Assignment:
According to the blog text on Ida Bell Wells-Barnett, what animal did she ride for the six miles home every Friday afternoon?

Exercise text:

* * * * *

So, here's just a brief note to commemorate the valiant, stubborn life of Ida Bell Wells-Barnett, which began in Mississippi, 150 years ago today. Do you know about her? She grew up in a devilish time, parents died of illness, left her with younger siblings to care for. Which she did, as well as getting herself sufficient education to become a teenaged teacher.

   "I came back home every Friday afternoon, riding the six miles on the back of a big mule. I spent Saturday & Sunday washing & ironing & cooking for the children & went back to my country school on Sunday afternoon."

       She went on to become a powerful journalist and lecturer, who agitated against the thousands of lynchings that went on throughout America well into the 20th century.  Gives me the wimwams & heebie-jeebies just thinking about it. How is it that we humans can be so wonderful and so horrible?

"Brave men do not gather by thousands to torture & murder a single individual, so gagged & bound he cannot make even feeble resistance or defense."

Sunday, July 15, 2012


On a lighter note than in my previous post, since I hadn't gotten around to replacing my busted my ice cube trays, I've discovered how much FUN it to freeze an inch or so of water in a 9" by 12" baking pan then WHACK it into pieces for my Diet Coke, water, and tea. And my morning elixur: instant coffee + 1% milk. I love whacking.

* * * * *

Record extracts:
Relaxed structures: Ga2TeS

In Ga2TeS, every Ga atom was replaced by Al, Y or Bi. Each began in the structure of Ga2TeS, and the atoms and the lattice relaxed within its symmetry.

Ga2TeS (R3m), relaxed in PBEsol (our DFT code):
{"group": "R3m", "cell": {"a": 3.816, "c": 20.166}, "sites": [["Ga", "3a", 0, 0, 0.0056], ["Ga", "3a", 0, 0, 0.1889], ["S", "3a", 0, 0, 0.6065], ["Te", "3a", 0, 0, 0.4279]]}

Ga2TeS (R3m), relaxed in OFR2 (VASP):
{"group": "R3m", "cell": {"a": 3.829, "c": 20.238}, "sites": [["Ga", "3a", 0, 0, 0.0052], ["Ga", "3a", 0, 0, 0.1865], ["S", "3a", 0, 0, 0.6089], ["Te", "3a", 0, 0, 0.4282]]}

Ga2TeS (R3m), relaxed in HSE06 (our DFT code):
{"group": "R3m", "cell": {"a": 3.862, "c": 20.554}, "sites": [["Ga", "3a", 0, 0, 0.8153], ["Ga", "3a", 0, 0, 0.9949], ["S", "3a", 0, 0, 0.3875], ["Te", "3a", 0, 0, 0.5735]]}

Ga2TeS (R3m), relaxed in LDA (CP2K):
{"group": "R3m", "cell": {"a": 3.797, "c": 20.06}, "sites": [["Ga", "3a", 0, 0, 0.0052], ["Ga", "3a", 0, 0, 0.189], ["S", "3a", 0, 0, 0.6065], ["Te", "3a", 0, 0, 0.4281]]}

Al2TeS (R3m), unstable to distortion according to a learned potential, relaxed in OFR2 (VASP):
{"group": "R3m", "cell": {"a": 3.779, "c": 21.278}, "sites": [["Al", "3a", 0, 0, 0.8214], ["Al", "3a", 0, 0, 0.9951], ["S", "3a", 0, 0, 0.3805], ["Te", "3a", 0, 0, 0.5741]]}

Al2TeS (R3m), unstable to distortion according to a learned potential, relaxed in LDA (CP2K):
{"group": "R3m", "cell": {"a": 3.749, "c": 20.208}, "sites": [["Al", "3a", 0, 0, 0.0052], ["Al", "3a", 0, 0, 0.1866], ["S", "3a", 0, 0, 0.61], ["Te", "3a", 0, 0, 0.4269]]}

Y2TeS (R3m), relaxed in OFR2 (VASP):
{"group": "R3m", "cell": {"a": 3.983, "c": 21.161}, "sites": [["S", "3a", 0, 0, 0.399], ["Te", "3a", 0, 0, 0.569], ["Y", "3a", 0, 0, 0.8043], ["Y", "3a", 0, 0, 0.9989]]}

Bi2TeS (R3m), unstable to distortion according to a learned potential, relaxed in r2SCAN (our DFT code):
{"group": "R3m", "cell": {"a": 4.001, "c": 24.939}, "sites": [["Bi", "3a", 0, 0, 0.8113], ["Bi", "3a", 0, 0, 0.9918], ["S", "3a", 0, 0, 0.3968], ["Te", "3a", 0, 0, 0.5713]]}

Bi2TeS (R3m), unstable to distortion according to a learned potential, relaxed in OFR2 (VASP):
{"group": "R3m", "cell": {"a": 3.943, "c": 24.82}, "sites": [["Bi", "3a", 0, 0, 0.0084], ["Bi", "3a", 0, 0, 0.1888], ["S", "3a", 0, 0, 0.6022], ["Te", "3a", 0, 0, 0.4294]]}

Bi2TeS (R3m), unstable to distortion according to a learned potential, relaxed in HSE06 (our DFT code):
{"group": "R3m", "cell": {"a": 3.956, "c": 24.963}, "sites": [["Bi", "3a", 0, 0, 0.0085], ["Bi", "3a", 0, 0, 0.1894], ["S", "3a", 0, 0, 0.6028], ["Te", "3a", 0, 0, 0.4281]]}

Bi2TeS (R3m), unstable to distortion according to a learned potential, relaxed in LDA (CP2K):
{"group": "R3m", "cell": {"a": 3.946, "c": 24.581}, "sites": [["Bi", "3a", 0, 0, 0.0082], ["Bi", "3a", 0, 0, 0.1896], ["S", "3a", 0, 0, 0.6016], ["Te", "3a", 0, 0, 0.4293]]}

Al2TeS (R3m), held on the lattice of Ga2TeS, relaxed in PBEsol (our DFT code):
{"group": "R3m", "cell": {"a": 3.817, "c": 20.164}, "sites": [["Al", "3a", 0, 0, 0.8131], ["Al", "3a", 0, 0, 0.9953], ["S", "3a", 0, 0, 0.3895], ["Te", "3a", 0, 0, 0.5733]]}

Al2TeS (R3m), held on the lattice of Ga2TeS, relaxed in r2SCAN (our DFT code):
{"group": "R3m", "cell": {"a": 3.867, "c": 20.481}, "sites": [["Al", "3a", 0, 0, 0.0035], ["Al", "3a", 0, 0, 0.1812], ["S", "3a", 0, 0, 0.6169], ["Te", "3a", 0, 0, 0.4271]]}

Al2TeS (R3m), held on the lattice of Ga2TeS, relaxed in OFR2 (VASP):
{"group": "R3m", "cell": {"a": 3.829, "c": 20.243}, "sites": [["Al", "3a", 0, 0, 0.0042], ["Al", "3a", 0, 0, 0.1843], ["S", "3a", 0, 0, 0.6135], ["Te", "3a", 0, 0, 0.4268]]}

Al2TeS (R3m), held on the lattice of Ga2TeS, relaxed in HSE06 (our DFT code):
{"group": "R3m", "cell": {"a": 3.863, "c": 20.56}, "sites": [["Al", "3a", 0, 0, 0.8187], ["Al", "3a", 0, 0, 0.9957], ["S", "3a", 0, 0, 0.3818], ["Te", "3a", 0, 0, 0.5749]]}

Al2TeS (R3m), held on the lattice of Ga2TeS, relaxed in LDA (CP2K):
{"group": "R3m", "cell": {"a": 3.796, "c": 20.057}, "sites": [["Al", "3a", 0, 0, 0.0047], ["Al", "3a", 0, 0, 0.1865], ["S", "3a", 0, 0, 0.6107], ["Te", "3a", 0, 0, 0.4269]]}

* * * * *

Response for this exercise:
A big mule.